Better Than Fall Pumpkin Cake

Indulge in this delightful poke cake featuring pumpkin, toffee, and caramel flavors.
Prep Time 15 minutes
Cook Time 25 minutes
Total Time 40 minutes
Course Dessert
Cuisine American
Servings 12 servings
Calories 320 kcal

Equipment

  • 9x13-inch baking dish For baking the cake
  • Mixing bowl For combining ingredients
  • Wire rack To cool the cake

Ingredients
  

Main Ingredients

  • 1 box yellow cake mix 15.25 ounces
  • 15 ounces pumpkin puree
  • 2 tablespoons brown sugar
  • 1 teaspoon pumpkin pie spice
  • 1 can sweetened condensed milk 14 ounces
  • 8 ounces frozen whipped topping thawed
  • 1 cup toffee bits Skor bits or chopped Heath bars
  • 1 cup caramel sauce plus additional for serving

Instructions
 

  • Preheat your oven to 350°F. Grease a 9x13 inch baking dish with non-stick cooking spray.
  • In a large bowl, combine the yellow cake mix, pumpkin puree, brown sugar, and pumpkin pie spice.
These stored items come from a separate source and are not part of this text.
Properties predicted by machine learning for real and hypothetical materials (not simulated directly):

ML-hybrid DFT (HSE06) run on BaLa (space group P4/nmm) finished: estimated band gap Eg = 0.00 eV
ML-hybrid DFT (HSE06) run on Rb2Ge2Bi2Sb2O13 (space group P21/c) finished: estimated band gap Eg = 4.21 eV
ML-hybrid DFT (HSE06) run on KVO2F2 (space group P21/m) finished: estimated band gap Eg = 3.74 eV
ML-DD-r2SCANH with spin-orbit coupling run on Al4As3P (space group Pmm2) finished: estimated band gap Eg = 2.16 eV
ML-hybrid DFT (HSE06) run on V2GeI6 (space group Fddd) finished: estimated band gap Eg = 2.67 eV
ML-hybrid DFT (HSE06) run on SrCaO4 (space group P21/c) finished: estimated band gap Eg = 5.16 eV
ML-hybrid DFT (HSE06) run on SrCa6P4O17 (space group I4/mcm) finished: estimated band gap Eg = 6.89 eV
ML-hybrid DFT (HSE06) run on PbMn2S3 (space group Cc) finished: estimated band gap Eg = 2.24 eV
ML-hybrid DFT (HSE06) run on RbV3O6(SeO3)2 (space group P4332) finished: estimated band gap Eg = 3.70 eV
ML-DD-r2SCANH with spin-orbit coupling run on YAlF6 (space group R-3) finished: estimated band gap Eg = 11.26 eV
ML-hybrid DFT (HSE06) run on Hg2IBr (space group P-421m) finished: estimated band gap Eg = 2.30 eV
ML-HSE06+D3 run on YAlSe3 (space group Cmc21) finished: estimated band gap Eg = 2.66 eV
ML-hybrid DFT (HSE06) run on ZnGaPS (space group Pmn21) finished: estimated band gap Eg = 2.71 eV
ML-hybrid DFT (HSE06) run on Ta8B8Se15S (space group P63mc) finished: estimated band gap Eg = 0.90 eV
ML-G0W0 with spin-orbit coupling run on CdInAlO4 (space group P21/m) finished: estimated band gap Eg = 3.70 eV
ML-hybrid DFT (HSE06) run on Sb2S (space group Cmm2) finished: estimated band gap Eg = 0.00 eV
ML-hybrid DFT (HSE06) run on CaSnTe2 (space group C2/c) finished: estimated band gap Eg = 1.28 eV
ML-hybrid DFT (HSE06) run on SeIn7Si2S6 (space group P1) finished: estimated band gap Eg = 0.05 eV
ML-hybrid DFT (HSE06) run on Cs2NpF6 (space group P-3m1) finished: estimated band gap Eg = 4.23 eV
ML-hybrid DFT (HSE06) run on AuTi2(BO4)3 (space group R-3c) finished: estimated band gap Eg = 1.50 eV
ML-hybrid DFT (HSE06) run on NaC2 (space group P63/mmc) finished: estimated band gap Eg = 0.00 eV
ML-hybrid DFT (HSE06) run on FeB12S11O54 (space group P1) finished: estimated band gap Eg = 2.26 eV
ML-hybrid DFT (HSE06) run on Zn4Fe5Ni6Se8S12 (space group P2/c) finished: estimated band gap Eg = 0.00 eV
ML-hybrid DFT (HSE06) run on Nb13S3 (space group Cmcm) finished: estimated band gap Eg = 0.00 eV
ML-hybrid DFT (HSE06) run on KNa13LaISi4O20 (space group P1) finished: estimated band gap Eg = 4.19 eV
ML-hybrid DFT (HSE06) run on La2ZrTa2Be3SiC7 (space group P4mm) finished: estimated band gap Eg = 0.00 eV
ML-hybrid DFT (HSE06) run on Cs3CrO3 (space group P-1) finished: estimated band gap Eg = 2.52 eV
ML-hybrid DFT (HSE06) run on LiAg5Cl6 (space group C2/m) finished: estimated band gap Eg = 2.71 eV
ML-hybrid DFT (HSE06) run on Be2GeSiN4 (space group P21) finished: estimated band gap Eg = 5.89 eV
ML-hybrid DFT (HSE06) run on Y3Mg4S8 (space group C2/m) finished: estimated band gap Eg = 0.00 eV
ML-hybrid DFT (HSE06) run on TlCrGeSeS3 (space group R-3) finished: estimated band gap Eg = 1.81 eV
ML-hybrid DFT (HSE06) run on CuBa5Ni2O8 (space group P4/mmm) finished: estimated band gap Eg = 1.95 eV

amorphous SiO2/HfO2 with a mixed-oxide dipole layer (50% Li, 50% Yb); ML-r2SCAN (remark: a learned potential made the glass; this method failed a lab check; the HfO2 is largely crystalline); threshold voltage shift ΔVth: -0.653 V
amorphous SiO2/HfO2 with an oxide layer of B, at 3.6×10¹⁴ cations/cm²; ML-r2SCAN (remark: a learned potential made the glass; this method failed a lab check; the HfO2 is largely crystalline); threshold voltage shift ΔVth: -0.140 V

Estimates from a network trained on simulations for materials that may not exist (not simulated directly)

Ag2In2Se3Te [Aea2], missing Ag atom (V_Ag), in the growth that favours it most by ML-r2SCAN with HSE06 band edges (remark: further charges may be stable) => formation energy with Fermi level in mid gap 0.28 eV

Mix until smooth but do not overmix.
  • Transfer the cake batter to the prepared baking dish, spreading it evenly. Bake for 20 to 25 minutes, or until a toothpick inserted comes out clean.
  • Let the cake cool on a wire rack for 15 minutes.
  • Using a wooden spoon or spatula, poke holes about 1 inch apart and halfway through the cake's thickness.
  • Pour the sweetened condensed milk over the cake, ensuring it fills all the holes. Chill the cake in the fridge for 30 minutes.
  • Spread the whipped topping evenly over the cake once removed from the fridge.
  • Sprinkle the toffee bits over the top, then drizzle the caramel sauce.
  • Chill the cake for a minimum of 3 hours, or for best results, make it the day before and refrigerate overnight.
  • Serve with an extra drizzle of caramel sauce and enjoy!

Notes

For an extra touch, consider adding chopped nuts or a sprinkle of cinnamon on top before serving.